Dr. Weerakoon is Christian. The book specifically looks at the calling of Christian faith, and how that faith fits with today’s sexually permissive society. It is designed to help teenagers who are Christians, or who are thinking of becoming Christians, navigate a choice that is today viewed as highly counter-cultural. Imagine choosing a religion that proposes saving sex for marriage. A religion that suggests seeking healthy, pleasurable sex within an intimate, satisfying relationship that lasts a lifetime. Imagine being a teenager seeking to follow that Christian path in today’s society. I’d be looking for a guidebook too.

Oddly, Weerakoon’s book is not part of the authorised SRE curriculum. So why did FIRIS and Kaye start banging on about it? From the PR perspective, let me remind you of what makes news. The elements that make up the news agenda are timeliness, consequence, conflict……ooh, did someone just say conflict?

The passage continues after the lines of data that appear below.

Calculated properties

[DFT (r2SCAN)] monoclinic HfO2 [P21/c], P-on-O substitution, 4-fold Hf-coordinated O site, mean distance 2.20 Å, total magnetic moment 0 μB for q = +3 and 1 μB for q = +2, metastable configuration for q = +2 (remark: it has rearranged away from the named sites; one charge is never the lowest (negative U); the host also self-traps holes; such barriers missed their lab check, and real ones can be far lower): classical hole trapping barrier from configuration-coordinate potential energy curves, defect charge +2 before capture = 1.67 eV
[hybrid DFT (HSE06)] quartz (O2Si) [P3221], K interstitial defect, μ_tot(q = 0) = 1 μB, μ_tot(q = -1) = 0 μB, q = 0 in a metastable atomic configuration (remark: one charge is never the lowest (negative U); from an extrapolated curve; such barriers missed their lab check, and real ones can be far lower): classical hole trapping barrier from configuration-coordinate potential energy curves, defect charge -1 before capture = 1.63 eV
[HISS] wurtzite GaN [P63mc], K-on-Ga substitution, spin magnetic moments of 1 and 2 μB in charge states +1 and 0, respectively (remark: the spin is unsure; may be a broken-symmetry spin state; such barriers missed their lab check, and real ones can be far lower): classical hole trapping barrier from configuration-coordinate potential energy curves, defect charge 0 before capture = 0.07 eV, hole capture barrier from Marcus theory (initial charge state 0) = 0.06 eV
[HISS] beta-N4Si3, P-on-Si substitution, spin magnetic moments of 1 and 0 μB in charge states -2 and -3, respectively (remark: it has rearranged away from the named sites; one charge is never the lowest (negative U); such barriers missed their lab check, and real ones can be far lower): ΔEb for electron capture, q = -2 (classical, from potential energy curves along the configuration coordinate) = 0.00 eV, Marcus barrier for electron capture in charge state -2 = 0.00 eV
With hybrid DFT (HSE06), we obtain for N_O with an additional F near the a-SiO₂/a-InGaZnO₄ interface, model 2 (distance from interface 1 into the amorphous InGaZnO₄: 6.4 Å) (remark: one site in one model; includes a wider rearrangement of the stack; an unsure charge correction; not checked against measurements) a passivation reaction energy (negative if exothermic) exchanging atoms with F2 molecules (Fermi level at mid-gap of amorphous InGaZnO4) of -1.73 eV and a passivation reaction energy (negative if exothermic) from HF, releasing 1/2 H2 (Fermi level at mid-gap of amorphous InGaZnO4) of 1.18 eV.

Calculated properties

Calculations on HfZrB4 (P6/mmm, No. 191) (superlattice with a 1 + 1 repeat) with TM yield a formation energy of -1.12 eV per atom. Calculations on TaNbCo (P4/mbm) (1 + 1 superlattice) with PET-OMat-S (machine-learned potential) yield a formation energy of -0.20 eV per atom. Calculations on YbPdSb (F-43m, No. 216) with SevenNet-l3i5 (machine-learned potential) yield a formation energy of -0.90 eV per atom. Calculations on LaZrMn4 (F-43m, No. 216) (superlattice with a 1 + 1 repeat) with LDA (remark: doubtful) yield a formation energy of 0.18 eV per atom. Calculations on MoIr2Ga (P4/mmm, No. 123) with GGA-PBEsol yield a formation energy of -0.40 eV per atom. Calculations on Sr2FeRuO6 (Fm-3m, No. 225) with LAK (remark: doubtful: it includes the strain energy of another functional's geometry) yield a formation energy of -2.32 eV per atom. With HSE, we obtain for HfTiFe3As2 (R3m, No. 160) (superlattice with a 1 + 1 repeat) a formation energy of -0.14 eV per atom. Calculations on Sc2AuTl (P4/mmm, No. 123) with GGA-PBEsol yield a formation energy of -0.60 eV per atom. Calculations on NbRu (P4/mmm, No. 123) with HSE (remark: doubtful: it includes the strain energy of another functional's geometry) yield a formation energy of -0.33 eV per atom. Calculations on Hf2Fe2Ir2AlGa (P-4m2, No. 115) (superlattice with a 2 + 2 repeat) with HSE yield a formation energy of -0.66 eV per atom. Calculations on Ru3AsP (P3m1, No. 156) (superlattice with a 1 + 1 repeat) with HSE yield a formation energy of -0.47 eV per atom. With optPBE-vdW, we obtain for Zr4SeS (C2/m, No. 12) (remark: doubtful: it includes the strain energy of another functional's geometry) a formation energy of -1.01 eV per atom.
{"formula": "MgO (magnesium monoxide)", "sg": "Fm-3m, no. 225", "case": "rhenium replacing magnesium", "xc": "HSE", "shortest Re–O bond length, q = +4 [Å]": 1.86, "displacement of Re from the lattice site in charge state +4 [Å]": 0.00, "shortest Re–O bond length, q = +3 [Å]": 1.95, "displacement of Re from the lattice site in charge state +3 [Å]": 0.01, "shortest Re–O bond length, q = +2 [Å]": 2.03, "displacement of Re from the lattice site in charge state +2 [Å]": 0.00}
{"formula": "Ru/c-TaN(100) (single adatom, clean distorted surface)", "case": "no reaction with the surface", "xc": "GGA-PBEsol", "remark": "the same calculation in r2SCAN+rVV10 missed its lab check; rests on an intact structure that is metastable against reacting with the surface; a soft, vacancy-free slab, unlike the real crystal", "adatom binding energy Eb, free-atom reference (positive = bound) [eV]": 5.42}
{"formula": "amorphous phase of In-Ga-Zn-O with 5:1:6 cation stoichiometry", "case": "O atom (bonded to 2 In and 2 Zn; 3.78 Å from the defect) at an O vacancy (charge 0; the missing O was bonded to 1 In and 3 Zn; nearest metals In at 1.5 Å, Zn at 1.5 Å, Zn at 2.4 Å, Zn at 2.9 Å and In at 3.5 Å)", "xc": "LAK on r²SCAN geometries", "remark": "such values missed their lab check; a learned potential made the glass; it may ionize in a larger cell", "oxygen-17 quadrupolar coupling C_Q [MHz]": -3.41}
{"formula": "EtSH adsorbed on amorphous Si3N4 with 4.3 NH2 and 4.3 NH per nm²", "case": "coverage 0.86 per nm², intact", "xc": "HSE06-D3//r²SCAN+rVV10", "remark": "not checked against measurements; one small patch, and a learned potential made the glass; the surface is metastable, as it has a lower form", "adsorption energy (negative if bound) [eV]": -0.76}
{"formula": "amorphous phase of In-Ga-Zn-O with 4:2:3 cation stoichiometry", "case": "O atom (bonded to 2 In and 1 Zn; 2.98 Å from the defect) at interstitial H (charge -1; as a hydroxyl; nearest metals In at 2.3 Å, Zn at 2.5 Å, In at 2.6 Å, Zn at 2.8 Å and In at 2.9 Å)", "xc": "LAK on r²SCAN geometries", "remark": "such values missed their lab check; a learned potential made the glass; metals trap two of the electrons, and in HSE06 such forms are almost never as stable as charge +1; includes a lasting rearrangement of the glass", "oxygen-17 quadrupolar coupling C_Q [MHz]": 5.16}
{"formula": "alpha-quartz SiO2", "sg": "P3221", "case": "P on O's site, charge +1, spin 1, about C1 symmetry, nucleus: Si with 3 O at 1.58 to 1.60 Å and 1 P at 2.21 Å, 2.21 Å from the atom with the most spin", "xc": "HSE", "remark": "the ground state is unsure; the isotropic part lacks core polarization", "²⁹Si Fermi contact term [MHz]": -5.29, "b(²⁹Si) (A∥ = a + 2b) [MHz]": -1.98}
{"formula": "P21/c ZrO₂", "case": "epitaxially strained to the (111) plane of the polar phase at +2% biaxial strain, in its own lowest-energy orientation", "xc": "r²SCAN+rVV10", "remark": "not checked against measurements", "shortest pseudocubic lattice parameter [Å]": 4.973, "intermediate pseudocubic lattice parameter [Å]": 5.131, "largest pseudocubic lattice parameter [Å]": 5.342}
{"formula": "otherwise hydrogen-terminated Si(111) surface", "case": "reaction Cl* + H* → HCl(g) (recombinative desorption) at two neighbouring top atoms (Ge-Cl and Ge-H), 1.15 nm² slab cell", "xc": "transition-state theory on rev-vdW-DF2//r²SCAN+rVV10", "remark": "r2SCAN+rVV10 missed its lab check on barriers; a state with two lone dangling bonds may have a lower, spin-polarized form; the products lie above the transition state; the saddle may be that of another motion", "log10(k/s⁻¹) at 400 °C": 0.0, "log10(k/s⁻¹) at 600 °C": 3.4, "log10(k/s⁻¹) at 800 °C": 5.5, "log10(k/s⁻¹) at 1000 °C": 6.9}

First-principles data

interstitial C atom at the asymmetrical (3 -4 0)/(2 -11 10) boundary of a Σ75 (52.2°) bicrystal of CsCl-type NiAl, site at rank 35 of 108 in descending stability according to a machine-learned interatomic potential, solute atoms per area 0.81 nm⁻² / PBEsol + Landauer transport (remark: the same calculation in r2SCAN missed its lab check on pure metals' clean boundaries; may depend on the cell's size; may not be converged) / segregation-induced change in GB specific resistance: 0.091 fΩ m² / specific resistance: 0.780 fΩ m² / mean electron reflectance with the (3 -4 0) grain as the incident side: 44.4 % / mean electron reflectance with the (2 -11 10) grain as the incident side: 44.8 % / area-normalized Landauer conductance: 0.5725 ×10¹⁵ S/m²
the 180° domain wall on (10-10) in wurtzite Al0.917La0.083N, the zigzag inversion boundary IDB*, one random arrangement of 216 sites / r²SCAN+rVV10 / mean bond distance around Al atoms in the domain interior: 1.907 Å / mean bond distance around La atoms in the domain interior: 2.305 Å / mean Al bond length at the domain wall: 1.901 Å / mean La bond length at the domain wall: 2.364 Å
gaseous Ta(NtBu)F2⁻, anion of: (tert-butylimido)difluorotantalum / ωB97M-V//ωB97X-D3(BJ) / spin multiplicity of the ground state: 1
molecular N2 at an interstitial site in a-Ga-Zn-O (Ga:Zn atomic ratio 1:2), site: beside a void, form at q = 0: N2 molecule, metal bonds: none on either N, EC − EF = 0 eV, reference: N2(g) / HSE06 (remark: a learned potential made the glass; not checked against measurements; without dispersion; one site in one model) / E^f (q = 0): 0.24 eV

Crystal	Symmetry	System	measured	Method	Result
Au3YSi2	P6/mmm	-	-	DFT-HSE06	K0 117 GPa
L12 Ir3Ti	Pm-3m	under an applied pressure of 2 GPa	Ir3Ti (Pm-3m) at ambient pressure: volume 14.21 Å³/atom (diffraction)	DFT-r2SCAN	mean atomic volume 14.2 A^3/atom
GdKTe2	R-3m	-	-	DFT-PBEsol	single-crystal elastic constant C44 19.54 GPa; max. atomic spin moment ms 6.926 μ_B; Poisson's ratio from the Hill-averaged bulk and shear moduli 0.251; longitudinal acoustic velocity (polycrystalline average) 3.107 km s⁻¹; transverse acoustic velocity vT in polycrystalline form 1.791 km s⁻¹; Debye temperature derived from elastic moduli 181.2 K
Al4Ni3Co	Pmmm	biaxially strained by -1% in the (100) plane	-	MEAM (force field)	mean atomic volume 11.8 A^3/atom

It’s a shame the SMH journalist who wrote the original story didn’t do some fact checking. Blame tight deadlines, crap cents per word etc. If the news shoe fits the agenda, press publish. I’m not saying the FIRIS PR and Publicity manager specifically skewed the story angle to ramp up the news element of conflict in the hope of getting media coverage…..I’m just saying that conflict is an element of the news agenda that almost always gets media coverage.

Hot, steamy, submissive sex

Weerakoon was in the news back in February when she called for Christians to boycott the 50 Shades film, as it normalises “unconventional sexual behaviour”. 50 Shades includes bondage, discipline, sadism and masochism. I find it ironic that FIRIS wanted to ban her book because they see it as pushing unconventional, sexual behaviour too.

A FIRIS concern was how Teen Sex By The Book refers to the Christian concept of headship: that man is the head of woman, and women are to voluntarily submit no matter what. Am I the only one hearing echoes of Anastasia Steel and Christian Gray? To connect the dots, in case anyone misses the point, why on earth would Weerakoon tell people to boycott the film 50 Shades due to its ‘normalising’ submission if she was advocating women voluntarily submit to a notion of Christian headship that FIRIS perceives as having dark undertones?

I’ve written about domestic violence and headship before. Headship does NOT mean submitting to being verbally, mentally and physically abused by your husband. Back to the Bible. Love your wife as Jesus loved the church. Jesus did not wander around in a sleeveless shirt, downing Stella Artois, battering his church. Apologies if you are a gentle, passive soul who enjoys sleeveless shirts and Stella. I’m just messing with a few stereotypes here.

I dislike bleating that Christianity is misunderstood, but JC on roller-skates, it is! Like sin. The secular, simplistic view is that Christianity teaches sin to makes us all feel bad about ourselves. I appreciate where it comes from, given I had to really dig into what sin meant before I could get over my own Christian hangover, but it is so off-track it may as well be on Mars.

However, looking at sin narrowly is handy if you want to fire up the simplistic news agenda around conflict. Why let truth get in the way of a good news story?